By repeatedly publishing material of limited value to those beyond the field, anthropologists may be perpetuating their own marginalization. In protecting their intellectual purity from others (in Mary Douglas’ terms), anthropologists are making themselves more vulnerable to the demands of those outside the field. Anthropology is losing its ability to chart its own fate.
Is there a way out? Perhaps. But it involves changing the way anthropologists operate – moving beyond the appearance of benefiting others to being able to offer something more substantive that will raise the field’s public value and thereby reduce the drumbeat for publications that few non-anthropologists read and value. That is what this talk is about: ensuring anthropology matters to others.
WEDNESDAY 4 DECEMBER
Institute of Economic Growth, Delhi
Attitude! Doing Anthropology in a Utilitarian World
“But what use is it?” ask my engineer and banker cousins. “It’s all very interesting…” trails off the voice of my economist colleague. “I hope you will write a report that we can send to the press,” says my activist friend.
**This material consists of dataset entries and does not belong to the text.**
[r²SCAN+rVV10] GaBNAs in P-6m2 (remark: doubtful: the gap is so narrow that the bands may be inverted): hole mass (harmonic mean over directions) = 0.190 m_e
[r²SCAN+rVV10] SnCO2Cl in C2/m: hole mass (harmonic mean over directions) = 1.018 m_e
[rVV10] BaO4Br2 in Ccce: hole mass (harmonic mean over directions) = 1.936 m_e, shear modulus (Hill average) = 13.67 GPa, Young's modulus (Hill average) = 35.41 GPa, Poisson's ratio (Hill average) = 0.296, longitudinal speed of sound in a polycrystal = 3.235 km/s
[r²SCAN] PbCd4TeSe4 in Cm (remark: doubtful: two programs disagree under PBEsol): hole mass (harmonic mean over directions) = 1.587 m_e
[mBJ] scandium indium aluminum nitride Sc2InAlN4 in P4mm: hole mass (harmonic mean over directions) = 0.664 m_e
[r²SCAN] ZnTiIrGa in F-43m: hole mass (harmonic mean over directions) = 0.485 m_e
[r²SCAN+rVV10] W3Te2S4 in P1: hole mass (harmonic mean over directions) = 0.926 m_e, highest zone-centre vibration of the computed cell = 405.1 cm⁻¹, energy of mixing from WS2 and WTe2 in the R3m structure = 14.29 meV/atom
[PBEsol] Cu2POF5 in Imm2 (remark: doubtful): hole mass (harmonic mean over directions) = 4.293 m_e
[optB88-vdW] KAuSeS in Pmc21: hole mass (harmonic mean over directions) = 1.745 m_e, energy of mixing from KAuSe2 and KAuS2 in the P4/mbm structure = 4.403 meV/atom
[LDA] yttrium aluminum gallium oxide Y2AlGaO6 in P21/c: hole mass (harmonic mean over directions) = 1.147 m_e
[PBEsol+U] zinc yttrium oxide ZnY2O4 in Cmcm: hole mass (harmonic mean over directions) = 1.200 m_e
[r²SCAN+D3(BJ)] Sn2PtS4Se2 in P3m1: hole mass (harmonic mean over directions) = 1.472 m_e
[r²SCAN] CsK2Ac3Te6 in C2/m: hole mass (harmonic mean over directions) = 0.526 m_e, highest zone-centre vibration of the computed cell = 122.8 cm⁻¹, energy of mixing from CsAcTe2 and KAcTe2 in the R-3m structure = 11.75 meV/atom
[PBEsol] SrMgAsH in P3m1 (remark: doubtful: it relaxed to a cell whose proportions differ from the given one's by over 8%): hole mass (harmonic mean over directions) = 0.325 m_e, shear modulus (Hill average) = 23.77 GPa, Young's modulus (Hill average) = 58.38 GPa, elastic constant C11 = 109.3 GPa, elastic constant C12 = 54.62 GPa
[LDA] magnesium tantalum vanadium arsenide Mg4TaVAs6 in Cm (remark: doubtful: the gap is so narrow that the bands may be inverted): hole mass (harmonic mean over directions) = 0.510 m_e
[r²SCAN] MgZn3Se2Te2 in P3m1: hole mass (harmonic mean over directions) = 0.339 m_e
[r²SCAN] SbCrF6 in R-3: hole mass (harmonic mean over directions) = 3.628 m_e, largest spin moment on one atom = 2.561 μB
[r²SCAN+D3(BJ)-ATM] Sr3CaBr8 in I4/mmm (remark: doubtful): hole mass (harmonic mean over directions) = 0.816 m_e
[vdW-DF3-opt2] arsenic sulfoiodide in C2/m: hole mass (harmonic mean over directions) = 0.488 m_e
[optB88-vdW] scandium thallium selenide ScTlSe2 in P63/mmc: hole mass (harmonic mean over directions) = 0.262 m_e
[r²SCAN-L] calcium pyrovanadate in C2/m (remark: doubtful): hole mass (harmonic mean over directions) = 3.984 m_e
[PBEsol] K2CaGe2S4 in C2/m (remark: doubtful): hole mass (harmonic mean over directions) = 0.541 m_e
[LDA] cadmium beryllium selenide CdBeSe2 in I-42d: hole mass (harmonic mean over directions) = 0.349 m_e
[TASK] Li2ZnGeTe4 in I-42m (remark: doubtful): hole mass (harmonic mean over directions) = 0.457 m_e
[r²SCAN+D3(BJ)] magnesium zinc cadmium selenide Mg2ZnCdSe4 in I-4: hole mass (harmonic mean over directions) = 0.429 m_e
[mTASK] lithium lanthanum lutetium telluride Li2LaLuTe4 in P2/m: hole mass (harmonic mean over directions) = 0.653 m_e
[TM] CaMgS2 in Cmcm (remark: doubtful): hole mass (harmonic mean over directions) = 0.546 m_e
[MS1] MgCd3TeS2Se in Pm: hole mass (harmonic mean over directions) = 0.451 m_e, energy of mixing from MgCd3S3Se and MgCd3Te3Se in the Pm structure = 24.69 meV/atom
[LDA] barium strontium tungsten oxide BaSrW2O8 in I-4 (remark: doubtful): hole mass (harmonic mean over directions) = 2.426 m_e
[r²SCAN+D3(BJ)-ATM] calcium bismuth tantalum oxide Ca2BiTaO6 in R-3: hole mass (harmonic mean over directions) = 0.569 m_e
[PBEsol+D3] MgGa2SnN4 in Pmm2 (remark: doubtful): hole mass (harmonic mean over directions) = 1.145 m_e
[r²SCAN+rVV10] YSc2In3Se6 in C2/m: hole mass (harmonic mean over directions) = 0.206 m_e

What do others expect of anthropologists and what do we expect of ourselves? How are these expectations met, repudiated and negotiated? I shall reflect on these questions from my position as an India-based practitioner who must contend with the legacies of colonial epistemologies and postcolonial imperatives in an increasingly neoliberal academy and Hindu-supremacist nation-state. I shall argue that the value of critical humanism that is central to anthropology is more vital than ever; the challenge is to uphold it in ways that include and reach beyond the academy.